4). Seeking multiple offers as an end, not a means
What’s the goal for clients to receive multiple offers? The aim is to capture the best price and terms by encouraging a bidding war. What are the most common means used in real estate to attempt to create a bidding war?
Pricing the property accurately which mean at fair market value or slightly under;
Setting a deadline for the offers. When this tactic works, a bunch of people submit bids and then they wait for their phones to vibrate with the good news that you’ve accepted the offer.
When to set the offer deadline depends mostly on the average days on the market of the surrounding similar properties that are currently for sale or recently sold in the area and/or the sellers need to close the deal quickly for instance when they want to use the proceeds of the sale of their current home to buy another property they’ve already put an offer on.
Here too, if the property is overpriced the chances for you to get multiple offers are slimmer.
5). Not taking yes for an answer: accepting the first offer you will receive
There are 2 situations where sellers could be in a position to accept the first offer, they receive:
The preemptive offer situation: an offer is made before the seller's designated date to hear offers/ offer deadline;
The no deadline offer situation: in this configuration offers will be presented by the real estate agent to the sellers in the order in which they were received.

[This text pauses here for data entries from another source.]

{"compound": "Y3VO6", "space_group": "R-3", "method": "r²SCAN+U", "remark": "the magnetic order is undecided", "net spin moment [μ_B/atom]": 0.20}
{"compound": "Ti₅Mn₄In", "space_group": "No. 123", "method": "r²SCAN", "remark": "the magnetic order is undecided", "net spin moment [μ_B/atom]": 0.21}
{"compound": "Gd₂NiPtO₆", "space_group": "No. 14", "method": "r²SCAN", "remark": "the magnetic order is undecided", "net spin moment [μ_B/atom]": 1.60}
{"compound": "Zr4NiIr", "space_group": "I422", "method": "r²SCAN", "net spin moment [μ_B/atom]": 0.00}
Computed values

formula	symmetry	system	method	result
rock-salt CaPo	-	-	HSE	E_f -1.6 eV per atom
CaMn2P2	P-3m1	-	r2SCAN, at 300 K with vibrations	equilibrium volume at 300 K (r2SCAN + phonons) 19.68 Å³ per atom
BaCu2TiS4	Ama2	(010) surface	HSE06, as a correction to r2SCAN+rVV10	ionisation potential at the HSE06 level 4.87 eV; depth of the HSE06 conduction band edge below the vacuum level at the most stable surface 2.50 eV
Pd2AlSi	P21	(021) surface	r²SCAN	E_surf 1.2 J/m^2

DFT results

CuAu-ordered GaAlN2 in P-4m2, +2.4% biaxial strain in the (001) plane; LAK; CBM effective mass: 0.26 m_0
CaMg2N2 in P-3m1; PBE+D3; CBM effective mass: 0.20 m_0
zinc blende BN, +1% biaxial strain in the (111) plane; WC; CBM effective mass: 0.38 m_0
cubic Rb₂S, at 4 GPa; DFT-LDA; CBM effective mass: 0.32 m_0
rock salt PbSe in Fm3̄m, cubic, +3% uniaxial strain along [001]; GGA-PBEsol (remark: doubtful: the gap is so narrow that the bands may be inverted); CBM effective mass: 0.11 m_0; vs expt.: unstrained PbSe (Fm-3m): electron mass = 0.07 m_e (300 K)
antifluorite Li₂Se; GGA-PBE; CBM effective mass: 0.37 m_0
3C-SiC, +0.8% uniaxial strain along [110]; GGA-PBEsol (remark: doubtful: differences from other cells or methods may come from unequal k-meshes, smearings or other settings); CBM effective mass: 0.29 m_0; vs expt.: unstrained SiC (zincblende, F-43m): electron mass = 0.31 m_e
GaB₂N₂P in I4̄m2, tetragonal, +2.4% biaxial strain in the (001) plane; GGA-PBEsol; CBM effective mass: 0.41 m_0
CaAgTeF in P4/nmm, tetragonal; GGA-PBEsol; CBM effective mass: 0.21 m_0
fluorite-type HgF₂, at 3 GPa; GGA-PBEsol; CBM effective mass: 0.27 m_0
Na₂HgO₂ in I4/mmm, tetragonal, -4.5% biaxial strain in the (001) plane; r²SCAN; CBM effective mass: 0.58 m_0
ScNiSb in F-43m, on the lattice of LuNiSb; DFT-LDA (remark: doubtful: the gap is so narrow that the bands may be inverted); CBM effective mass: 0.83 m_0
cubic Li₃Sb, -0.8% uniaxial strain along [110]; GGA-PBE (remark: doubtful: the result may have an error that comes from the set-up or the analysis); CBM effective mass: 0.36 m_0
cubic Li₂S, +2.4% biaxial strain in the (111) plane, other dimensions held; GGA-PBE; CBM effective mass: 0.41 m_0
CdPbSe₂ in P4̄m2, tetragonal; r²SCAN; CBM effective mass: 0.31 m_0
cubic diamond (C), -1.6% biaxial strain in the (001) plane; GGA-PBEsol; CBM effective mass: 0.39 m_0; vs expt.: unstrained C (diamond, Fd-3m): electron mass = 0.386 m_e (single crystal, conductivity, time-resolved cyclotron resonance)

In the above-mentioned situations, should you rush to accept the first offer you will receive as long as the price is decent, or will you gamble that an even better offer(s) will arrive soon? The most common example to illustrate this scenario is that you receive a cash offer with no contingencies that can close in 15 days. What to do… knowing that cash an offer usually comes at asking price or slightly under? I am of the opinion that you should not necessarily accept the first offer you receive. If the other party is in such a hurry to present their offer and give you only a few hours to say yes or no, that tells me that they know they can be bitten up by the competition. That said, the client decides not the real estate agent.
6). Be aware of the appraisal gap when choosing an offer: the highest offer is not always the best offer
The “appraisal gap,” occurs when the house appraises for less than the purchase price. The buyer typically has to come up with personal funds to bridge the difference. If they do not have these funds they will come back to the sellers and say sorry the property did not appraise at the price we offered we will pay you that price or we have to bail out of the transaction.
This is not good but there is worse: When the appraiser sent by the buyers’ lender to value the property comes back under the asking price the buyers ‘loan will usually be reduced to 80% of the appraised value. If the buyers do not have enough personal funds to pay the difference between the loan they were initially granted and the new loan (80% of the appraised value) they have no other choice than to cancel the contract. As an example, X got a $900K loan for a home he /she was willing to pay 1.2 million for. The value attributed to the property by the appraiser is 1 million. Therefore, X new loan will be 80% of 1 million which is $ 800K.
Therefore, before you accept the highest offer make sure your real estate agent does the math for you. If not, you will be back to square one .i.e. your home will go back on the market and the number of days you wasted dealing with an offer that should never have been accepted in the first place will show on the MLS. It is stating the obvious to say that the more days a property sits on the market the less likely you are to get an over-asking price offer.